Pre-activation — aka corrective exercise, active warm-up or post-activation potentiation (PAP) — is a technique that involves “turning on” a target muscle with an isolation or conditioning exercise before the main lift or activity you’re doing. A lot of muscles are lazy or shut down (the gluteals, lats, abdominals and deeper core muscles are notorious slackers), usually because of improper mechanics or lifestyle trends, such as sitting a lot during the day. The inactivity of these muscles means that other muscles — like your quads, lower back and traps — take over as a result, reducing the effectiveness of the exercise, creating a poor movement pattern and putting you at risk for injury.
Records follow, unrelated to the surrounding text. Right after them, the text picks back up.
Relaxed structures: GdNi2O4

One point defect at a time was put into GdNi2O4: O vacancy; Ni-on-Gd antisite; O interstitial. The perfect cell has 28 atoms. Its lattice was held, and the atoms relaxed.

A neutral O vacancy in GdNi2O4 (I41/a), 28-atom cell, spin-polarized, relaxed in PBEsol:
27
Lattice="2.7862 2.7862 4.7579 -2.7862 -2.7862 4.7579 5.5723 -5.5723 0" pbc="T T T"
O 4.392 -6.435 1.847
O 1.153 0.943 2.065
Gd 0.025 -2.807 2.391
O 3.625 -3.997 2.804
O 1.992 -1.565 2.824
Ni 4.237 -5.571 3.538
Ni 1.334 0.001 3.638
Ni 4.177 0.007 3.575
O 0.833 -3.995 4.273
O -0.823 -1.596 4.335
O 4.77 -1.627 4.256
Gd 2.788 -2.764 4.724
Gd -2.713 -2.753 4.8
O 1.591 -6.393 5.2
O 4.004 -4.739 5.165
O 3.986 0.799 5.237
O 1.537 -0.794 5.264
Ni 5.594 -4.336 5.949
Ni 0 -4.151 5.931
Ni 5.59 -1.454 5.914
Ni -0.029 -1.362 6.02
O 1.578 -3.527 6.638
O 4 -2.009 6.643
Gd 2.711 -5.483 7.049
O 4.721 -4.434 7.64
O 0.801 -1.171 7.664
Ni 4.179 -2.813 8.301

A neutral Ni-on-Gd antisite in GdNi2O4 (I41/a), 28-atom cell, spin-polarized, relaxed in PBEsol:
{"group": "C2", "cell": {"a": 7.88, "b": 9.516, "c": 7.88, "beta": 90.0}, "sites": [["Gd", "2a", 0, 0.9979, 0], ["Gd", "4c", 0.2491, 0.2509, 0.2549], ["Ni", "2b", 0, 0.5487, 0.5], ["Ni", "4c", 0.1198, 0.3754, 0.8705], ["Ni", "4c", 0.1259, 0.6234, 0.1315], ["Ni", "4c", 0.1297, 0.12, 0.6248], ["Ni", "4c", 0.141, 0.8734, 0.3779], ["O", "4c", 0.0291, 0.1989, 0.816], ["O", "4c", 0.0362, 0.7022, 0.3236], ["O", "4c", 0.0577, 0.9495, 0.7098], ["O", "4c", 0.064, 0.4558, 0.2339], ["O", "4c", 0.1785, 0.2888, 0.5376], ["O", "4c", 0.1862, 0.7969, 0.0339], ["O", "4c", 0.2119, 0.5472, 0.9335], ["O", "4c", 0.25, 0.5442, 0.5566]]}

A neutral O interstitial in GdNi2O4 (I41/a), 28-atom cell, spin-polarized, relaxed in PBEsol:
29
Lattice="2.7862 2.7862 4.7579 -2.7862 -2.7862 4.7579 5.5723 -5.5723 0" pbc="T T T"
Gd 5.535 -5.569 0.112
Ni 2.826 -4.144 1.191
O 4.344 -6.409 1.983
O 1.055 0.895 1.99
O 2.607 -1.562 2.741
O 3.653 -3.994 2.849
O 1.261 -1.433 3.06
Ni 1.429 -5.547 3.547
Ni 4.158 -5.575 3.615
Ni 1.073 0.199 3.702
O 0.924 -3.909 4.164
O 4.811 -1.5 4.299
O 6.294 -3.749 4.379
O -0.925 -1.604 4.365
Gd 2.857 -2.75 4.736
O 1.597 -6.29 5.233
O 3.962 -4.712 5.248
O 4.116 0.861 5.249
O 1.423 -0.698 5.293
Ni 0.206 -4.06 5.805
Ni 5.526 -4.091 6.006
Ni -0.117 -1.413 6.014
O 1.754 -3.427 6.606
O 4.033 -1.962 6.639
Gd 2.772 -5.469 7.144
Gd 2.587 -0.138 7.13
O 4.764 -4.371 7.653
O 0.648 -1.222 7.692
Ni 1.446 -2.726 8.344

And you clearly don’t get the results you want, which can lead to disappointment with your training.
Pre-activating the muscles you’re trying to work with a specific movement will kick-start your neural drive — specific parts of your nervous system — and get you on the road to the results you’re after.
Mind Over Muscle
But it’s not enough just to do the movement — you’ve also got to get your gray matter involved. It’s not a matter of mind over muscle but rather mind into muscle. Research has shown that focusing on a muscle and/or visualizing it contract can improve activation and hypertrophy results, meaning your muscle will grow. So if you concentrate hard on your glutes when doing a one-legged bridge, for example, you are better able to replicate the sensation of the intense gluteal contraction and make a deadlift more effective. This neuromuscular training — getting your body to do exactly what your brain tells it to — will eventually become an unconscious pattern that your muscles automatically follow, but for now, it takes practice.
The key with pre-activation is to wake up and engage the proper muscles without pre-fatiguing them, thereby making them less active. In order to prime the neuromuscular system to turn on those fibers without pooping them out, pre-activation exercises have to be done either at a light to moderate intensity or at a high intensity for just a few reps.
With all this in mind — it seems more complicated than it really is — integrate the corresponding pre-activation moves into your warm-up before the indicated main exercises and target muscles. Do one to three sets of 10 to 12 reps using light to moderate resistance if you’re a newer workout warrior or three to five reps using heavier resistance if you’re more advanced. Remember: Don’t rush and instead focus on the entire contraction — positive and negative, up and down — with your brain and your body working in unison!